The often sub-30fps framerate is also a problem when it comes to the aiming. The aiming itself is always slightly awkward and never fully accurate, which can be problematic when zombies sway and twitch randomly as they move. When the framerate dips, this makes aiming all the more imprecise and when ammo is scarce, it’s just unacceptable. You can’t really avoid zombies either, even the melee attack doesn’t stop their attempts to grab your character, forcing you to mash the action button to pull free.
Everything is so slow, too. You can swap weapons using the D-pad, but the animation is excruciating. This might make sense for Sam, but when you’re playing as a trained H.A.D.E.S. operative, it’s ridiculous. Especially when you’re facing down multiple enemies or you’re suddenly thrown into a boss fight. There is even this odd delay between switching weapons and actually being able to aim them.

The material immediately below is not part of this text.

First-principles data

Within PET-MAD-S 1.6+D3(BJ) (machine-learned potential), AlNaPo<sub>2</sub> (#140) is found to have an incompressibility of 24 GPa.

Within DFT (PBEsol), a neutral oxygen interstitial defect (O<sub>i</sub>) in Sn<sub>2</sub>Ge<sub>3</sub> (#8) (supercell size: 30 atoms) is found to have a max. displacement of host atoms of 0.481 angstrom.

Within DFT (LDA), a neutral vacant tin site (Va<sub>Sn</sub>) (site 2 of 3) in Sn<sub>3</sub>Ti<sub>2</sub>SSe<sub>9</sub> (#1) (supercell size: 30 atoms) is found to have a density of states N(E) averaged over approximately E<sub>F</sub> ± 0.4 eV of 0.425 states/eV per atom.

B substituting for C in TiSiC2 (P-4m2) (1 in 16) was studied in PBEsol+SOC, where its net magnetic moment of the simulation cell (spin only) equals 1 μB, its largest on-site spin moment equals 0.240 μB and its highest atom-resolved orbital moment m<sub>L</sub> in absolute value equals 0.001 μB.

Then we get into the inventory system. Oh man, the inventory is not fun. For some reason, the only way to manage your belongings is via a screen on your wrist. Checking your inventory doesn’t pause the game either, which makes things incredibly frustrating when you need to manage something and zombies are nearby. You even have to manually reload bullets into magazines, so if you have no spare mags, the only way to reload is to combine bullets with the gun on your wrist computer. Much like the weapon swapping, entering/exiting the inventory is painfully slow too, it’s difficult to see how this wasn’t a problem in testing. Genuinely one of the worst inventory systems I’ve ever seen.
In spite of all its glaring flaws, however, there’s something oddly compelling about Daymare: 1998. Perhaps it’s because I’m a fan of the horror games it attempts to mimic, triggering some nostalgic part of my brain? It certainly wasn’t because of its nonsensical story, which even forces you to go to a website to read half of it, like Destiny’s ill-received Grimoire entries. The files you are able to read there and then, are often poorly-written and ramble on for far too long.

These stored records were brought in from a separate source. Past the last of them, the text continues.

- Ne–Tl pair (neutral atoms, isolated), lowest electronic state found, classical scattering by the repulsive part of the potential, by centre-of-mass energy: scalar-relativistic MP2 (remark: not checked against measurements) momentum-transfer cross section at 100 eV 3.77 Å², momentum-transfer cross section at 300 eV 2.25 Å², momentum-transfer cross section at 1000 eV 1.15 Å², momentum-transfer cross section at 3000 eV 0.566 Å²
- Cl–Te pair (neutral atoms, isolated), lowest electronic state found, classical scattering by the repulsive part of the potential, by centre-of-mass energy: scalar-relativistic r2SCAN (remark: not checked against measurements) momentum-transfer cross section at 100 eV 4.60 Å², momentum-transfer cross section at 300 eV 2.73 Å², momentum-transfer cross section at 1000 eV 1.38 Å², momentum-transfer cross section at 3000 eV 0.667 Å²
- Cs–Re pair (neutral atoms, isolated), lowest electronic state found, classical scattering by the repulsive part of the potential, by centre-of-mass energy: scalar-relativistic PBE0 (remark: not checked against measurements) momentum-transfer cross section at 100 eV 5.84 Å², momentum-transfer cross section at 300 eV 3.81 Å², momentum-transfer cross section at 1000 eV 2.19 Å², momentum-transfer cross section at 3000 eV 1.23 Å²
- an isolated pair of neutral Rb and Nb atoms, lowest electronic state found, classical scattering by the repulsive part of the potential, by centre-of-mass energy: scalar-relativistic LDA (remark: not checked against measurements) momentum-transfer cross section at 100 eV 4.91 Å², momentum-transfer cross section at 300 eV 3.06 Å², momentum-transfer cross section at 1000 eV 1.62 Å², momentum-transfer cross section at 3000 eV 0.844 Å²
- Ca–Cu pair (neutral atoms, isolated), lowest electronic state found, classical scattering by the repulsive part of the potential, by centre-of-mass energy: scalar-relativistic CCSD(T) (remark: not checked against measurements) momentum-transfer cross section at 100 eV 3.22 Å², momentum-transfer cross section at 300 eV 1.90 Å², momentum-transfer cross section at 1000 eV 1.01 Å², momentum-transfer cross section at 3000 eV 0.507 Å²
- Ge–Ir pair (neutral atoms, isolated), lowest electronic state found, classical scattering by the repulsive part of the potential, by centre-of-mass energy: scalar-relativistic MP2 (remark: not checked against measurements) momentum-transfer cross section at 100 eV 4.58 Å², momentum-transfer cross section at 300 eV 3.02 Å²
- Ne–Tc pair (neutral atoms, isolated), lowest electronic state found, classical scattering by the repulsive part of the potential, by centre-of-mass energy: scalar-relativistic r2SCAN (remark: not checked against measurements) momentum-transfer cross section at 100 eV 3.13 Å², momentum-transfer cross section at 300 eV 1.78 Å², momentum-transfer cross section at 1000 eV 0.908 Å², momentum-transfer cross section at 3000 eV 0.424 Å²
- Ti–Ge pair (neutral atoms, isolated), lowest electronic state found, classical scattering by the repulsive part of the potential, by centre-of-mass energy: scalar-relativistic LDA (remark: not checked against measurements) momentum-transfer cross section at 100 eV 3.64 Å², momentum-transfer cross section at 300 eV 2.20 Å², momentum-transfer cross section at 1000 eV 1.11 Å², momentum-transfer cross section at 3000 eV 0.564 Å²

The gameplay itself is similar to the recent Resident Evil remakes, with the over-the-shoulder viewpoint and on-screen prompts for doors and other interactables. It’s a little too similar in places, sometimes feeling more like a fan project than a full-fledged game of its own. This does at least mean that the atmosphere works well, with tension being ramped up in quiet moments, wondering whether that dead body is going to stay there or not. The ambient sound is impressive as well, and combined with some of the sparse lighting in certain areas, it provides some real claustrophobic atmosphere.
Invader Studios has done a decent job on Daymare: 1998, despite its many flaws. Although I had a lot of issues with the way it did most things, it rarely stopped me from wanting to continue playing. Well, except for one very specific moment near the end. The game sets things up nicely at the start, but eventually it falls into the trap of trying to reference too much instead of being its own thing. It has a story that rarely feels coherent, again due to mimicking Resident Evil a few too many times (not to mention the constant character switching), and all of this adds up to a game that has plenty of potential but is lacking in its execution.
Impressive ambient sound
Inventory system is awful
Terrible voice acting
Looks rough on console
Designed as an homage to 90s horror, Daymare: 1998 tries too hard to mimic its inspiration when it should have focused on being its own game.